The trial judge, Mohammed Idris, in his ruling on the matter, granted the request by the NSE to be allowed to put in its defence in the suit.

The judge, who ordered the NSE to put in its defence, also allowed the re-presentation of argument of the plaintiff's originating summons.

But Idris declined to set aside the proceedings of March 9, 2011 during which the SEC argued and adopted its final address and ordered the plaintiff to file its reply to the NSE's counter-affidavit to the originating summons.

He adjourned to April 15 for the plaintiff and NSE to argue their applications and adopt their final addresses, preparatory to the judgment.

SEC, it will be recalled, sacked okereke-Onyuike, on August 5, 2010 in accordance with its powers under the Investment and Securities Act (ISA), over allegation of misconducts on her part, which the commission perceived as capable of negatively impacting the fortune of the stock market and the image of NSE.

She had, while opposing NSE's inclusion in the case, argued that it was a ploy to delay the prompt determination of the suit.

Okereke-Onyuike stated that she was neither seeking to be reinstated nor did she intend to disrupt the on-going efforts by the interim management to reorganise and restructure the stock market.

The ex-NSE chief, who said she was through with the NSE, having tendered her resignation letter before her sack, stated that she harboured no grudge against her former employer and intends not to raise any claim against it.

Okereke-Onyuike said her suit was to challenge the propriety of her removal by SEC and to among others, restrain SEC and its agents from treating and relating to her 'as a removed DG of the NSE.'

She is also claiming N3 billion as damages against SEC.

The NSE, however, argued in its motion that there was no way its interest would not be affected whichever way the case was decided.
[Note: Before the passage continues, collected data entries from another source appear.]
Estimates, from a fitted model

# ML-estimated electrical resistivity [μΩ-cm]; ML-estimated polycrystalline Young's modulus [gigapascals]; ML-estimated thermal conductivity [W/(m K)]; ML-estimated formation enthalpy [eV per atom]
Ni₀.₈Pd₀.₂ = 6.2 200 123 -0.03
GeMoPt (Pnma, orthorhombic) = 303 190 3.77 -0.30
Hf₇Ge = 122 160 7.8 -0.32
FeIn₂ = 92 100 8.4 0.03
Ta₇H₃C₈ (P6/mmm, hexagonal) = 39.3 390 28.4 -0.47
BaSi₄Au₂ = 88 100 10.4 -0.33
CGa₂PrTi₂ = 102 170 4.31 -0.65
Hf4Rh2S = 250 140 2.75 -0.97
La₀.₇₅Y₀.₂₅ = 78 40 10.8 -0.05
HoSc = 83 70 12.1 -0.10
CeZn₀.₅In₃.₅Pt = 40.6 100 19.5 -0.63
PrZnNi = 60 68 13.7 -0.36
In5Ge2 = 39.5 40 19.7 -0.02
Cu₇Mg₃Ni₃ (P6₃/m, hexagonal) = 7.6 130 100 -0.11
La₃NdV₃Cr₃O₄ = 210 140 3.44 -1.67
Eu₃Si₀.₄Ge₄.₆ = 215 80 2.14 -0.69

CrO3 (Pna21); ML-DFT-r2SCAN; cohesive energy 4.6 eV/atom
Te2Ni6B (Fm-3m); ML-DFT-r2SCAN; cohesive energy 4.3 eV/atom
Ni3PdCu (C2/m); ML-DFT-r2SCAN; cohesive energy 4.4 eV/atom
Ru8Pt8Rh7Au (Cmmm); ML-DFT-r2SCAN; cohesive energy 5.7 eV/atom
AuGeTe4 (C2/m); ML-DFT-r2SCAN; cohesive energy 2.8 eV/atom
AcLaAg2Te2O2 (P4/nmm); ML-DFT-r2SCAN; cohesive energy 5.1 eV/atom
RbSrNbO4 (P21/m); ML-r²SCAN+rVV10; cohesive energy 5.8 eV/atom
La5C (P-6m2); ML-DFT-r2SCAN; cohesive energy 4.6 eV/atom
RuZn2Al (P4/mmm); ML-DFT-r2SCAN; cohesive energy 3.5 eV/atom
TiNb9Ga6Ni8 (P63/mmc); ML-DFT-r2SCAN; cohesive energy 5.3 eV/atom
Y6Al9Zn8Pt4 (Cmce); ML-DFT-r2SCAN; cohesive energy 4.1 eV/atom
Y8ZrIn3 (P63mc); ML-DFT-r2SCAN; cohesive energy 4.2 eV/atom
Y7Fe3Ni8 (P6/mmm); ML-DFT-r2SCAN; cohesive energy 4.7 eV/atom
Cs2Ag2SiTe4 (Ibam); ML-r²SCAN+rVV10; cohesive energy 3.1 eV/atom
InRu2CF3 (P2/c); ML-r²SCAN+rVV10; cohesive energy 5.0 eV/atom
SrRh2Zn (Pmma); ML-DFT-r2SCAN; cohesive energy 3.9 eV/atom
LaScNi2Ge2 (P-3m1); ML-DFT-r2SCAN; cohesive energy 5.0 eV/atom
CaFeMg3 (P21/m); ML-DFT-r2SCAN; cohesive energy 2.3 eV/atom
Sc3Ni8Hg (R3m); ML-r²SCAN+rVV10; cohesive energy 4.8 eV/atom
Sc3O4F (Cc); ML-DFT-r2SCAN; cohesive energy 6.9 eV/atom
AcMo6Te8 (R-3); ML-DFT-r2SCAN; cohesive energy 4.3 eV/atom
RbSUO6(NO3) (P21/c); ML-DFT-r2SCAN; cohesive energy 5.0 eV/atom
Mg2Al2Te2S3 (P-3m1); ML-r²SCAN+rVV10; cohesive energy 4.0 eV/atom
La2Rh2Cu (Immm); ML-DFT-r2SCAN; cohesive energy 5.1 eV/atom
Ag10Si3S11 (P-1); ML-DFT-r2SCAN; cohesive energy 3.6 eV/atom
CoTiRhF6 (P42nm); ML-DFT-r2SCAN; cohesive energy 4.7 eV/atom
PrTi8Ga4Fe6 (F-43m); ML-DFT-r2SCAN; cohesive energy 4.5 eV/atom
Rb3Tm3ThSe8 (P-421m); ML-r²SCAN+rVV10; cohesive energy 5.0 eV/atom
Ba2GeAsP (P21/m); ML-r²SCAN+rVV10; cohesive energy 4.0 eV/atom
Ni3PN (Cmcm); ML-DFT-r2SCAN; cohesive energy 4.6 eV/atom
Ir2GaAl (P4/mmm); ML-DFT-r2SCAN; cohesive energy 5.9 eV/atom
Mg3Ga2S6 (Pc); ML-DFT-r2SCAN; cohesive energy 3.9 eV/atom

{"formula": "Ta3V5Fe5Mo2", "sg": "#74", "xc": "ML-r2SCAN meta-GGA", "heat of formation [eV per atom]": -0.09}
CuAl2Sn2P5 in No. 5
functional: ML-r²SCAN+rVV10 and r²SCAN
hole polaron effective mass: 0.42 m_e

AgBi2InS5 in No. 36
functional: ML-r²SCAN+rVV10 and r²SCAN
hole polaron effective mass: 1.34 m_e

Ba2ZrO4 in No. 139
functional: ML-r2SCAN
hole polaron effective mass: 6.4 m_e

Ga4SeO6 in No. 167
functional: ML-r²SCAN+U
hole polaron effective mass: 8.9 m_e

Ca2CdBiSb in Cmc21
functional: ML-r²SCAN+rVV10 and r²SCAN
hole polaron effective mass: 0.198 m_e

CdZnSPo in I212121
functional: ML-r²SCAN+rVV10 and r²SCAN
hole polaron effective mass: 0.43 m_e

CaCr2S4 in No. 53
functional: ML-r²SCAN+rVV10 and r²SCAN
hole polaron effective mass: 2.30 m_e

MgTi2O2(PO4)2 in No. 14
functional: ML-r2SCAN
hole polaron effective mass: 14.4 m_e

According to ML-r2SCAN+rVV10, CuLaSrTe₃ (Cmcm, No. 63) has an isotropic average of the lattice thermal conductivity tensor at 300 K without isotopic disorder (phonon Boltzmann equation, r2SCAN meta-GGA) of 1.14 W m-1 K-1.

According to ML-r2SCAN and HSE06, Ba₂MnP₂O₈ (C2/m, No. 12) has an ε(0) of 9.1.

At the ML-DFT-r2SCAN level, the Sr–Pb antisite pair in PbSrK₂O₄ (P2/m, No. 10) (charge: 0) shows a formation energy of a pair of neighbouring anti-site defects of 1.13 eV.

At the ML-r2SCAN+rVV10 level, PtFCl₃ (Cc, No. 9) shows a formation energy of -0.83 eV atom⁻¹.

At the ML-DFT-r2SCAN level, V₇Mg₅ (P1̄, No. 2) shows a plasma frequency of 2.01 eV.

According to ML-r2SCAN+rVV10 with HSE06 band edges, a Cl antisite on the O site in WCrMgCl₄O₅ (I4̄m2, No. 119) (remark: further charges may be stable) has an ε(+/0) − E_v of 1.55 eV.

According to ML-r2SCAN on a learned potential's paths, migration of the Sc vacancy in MoSc₆O₁₂ (R3̄, No. 148) (ion charge: 3, path: the easiest) has a migration energy of 2.18 eV.

At the ML-DFT-r2SCAN level, IrEuGe₂ (Cmcm, No. 63) shows an elastic shear modulus of 34.3 GPa.

At the ML model of a dielectric-dependent hybrid with spin–orbit coupling level, a SrSn₀.₅Hf₀.₅O₃/SrZrO₃ heterostructure, pseudomorphic on LSAT(001) (remark: this method failed a lab check) shows a conduction-band offset (second layer minus the first layer) of -0.92 eV.

At the ML-DFT-r2SCAN level, CuLaGe₃ (I4mm, No. 107) shows a formation energy of -0.45 eV atom⁻¹.

According to ML-r2SCAN+rVV10, C₁₈H₁₄O₂S₂ (P1̄, No. 2) has a formation energy of -0.06 eV atom⁻¹.

At the ML-r2SCAN+rVV10 level, Pd₂Cs₃F₆ (P4/mmm, No. 123) shows a bulk modulus B_0 of 35.5 GPa.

{"compound": "CdS/In0.0625Al0.9375As0.1875P0.8125 heterostructure on InP(001)", "method": "ML-HSE06 + spin-orbit coupling", "remark": "this method failed a lab check", "valence-band edge of the first layer above that of the second layer [eV]": -0.9}
{"compound": "Ge/Si0.3125Ge0.625Sn0.0625 on Si0.25Ge0.75(001)", "method": "ML-HSE06 + spin-orbit coupling", "remark": "this method failed a lab check", "valence-band edge of the first layer above that of the second layer [eV]": 0.2}
{"compound": "In0.5625Ga0.4375P/GaAs heterostructure on In0.75Al0.25As(001)", "method": "ML-HSE06 + spin-orbit coupling", "remark": "this method failed a lab check", "valence-band edge of the first layer above that of the second layer [eV]": -0.4}
{"compound": "Si0.78125Ge0.125Sn0.09375/Si0.5Ge0.5 heterostructure on Ge(001)", "method": "ML-HSE06 + spin-orbit coupling", "remark": "this method failed a lab check", "valence-band edge of the first layer above that of the second layer [eV]": -0.1}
Properties predicted by machine learning for possibly hypothetical materials (not calculations).

| Compound | Symmetry | Theory | Shear modulus [GPa] |
|---|---|---|---|
| Li₂TlW₂Mo₂O₁₂ | P4̄m2 | ML-r2SCAN meta-GGA | 114 |
| Cr2CuAg13F29 | R-3 | ML-r2SCAN meta-GGA | 13.9 |
| Ba₁₅Dy₂Ga₃H₄I₁₃ | P3̄m1 | ML-r2SCAN+rVV10 | 13.2 |
| ordered YTe₀.₂Se₀.₈ | I4/m | ML-r2SCAN+rVV10 | 34.1 |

Neural-network predictions for real and hypothetical materials (not first-principles results):

formula, symmetry, theory, result
LuNb6Ge6, Amm2, ML-r2SCAN, elastic tensor component C66 112.8 GPa
Co6Ir4Zn2Ga7Al, C2/m, ML-PBEsol, modulus of the electron spin polarization P(EF) 0.7 %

It noted that despite its former DG's assurance that her case was not directed at NSE, its organisation, management and operations could be affected by the case's outcome.

NSE's Legal Adviser, Tinuade Awe, said in a supporting affidavit that Okereke-Onyuike, who attained the mandatory retirement age of 60 years last November, had tendered her resignation letter last August and had intended to exit the company last December.

She acknowledged the existence of 'some allegations of wrong-doings and inappropriate conducts regarding the plaintiff's tenure of office as the DG of the NSE.'

Okereke-Onyuike stated that NSE's procedures in addressing issues of discipline required that the target of such disciplinary inquiry vacated office while such inquiry was being conducted.

Awe stated that NSE was currently restructuring its operations, including personnel reorganisation and possible recruitment of senior members of management, as part of efforts by the new management to reposition the exchange and restore public confidence in the nation's stock market.

The lawyer said NSE's participation in the case was to ensure that all necessary facts were made available to avert a decision that could unduly interfere with its on-going internal restructuring process.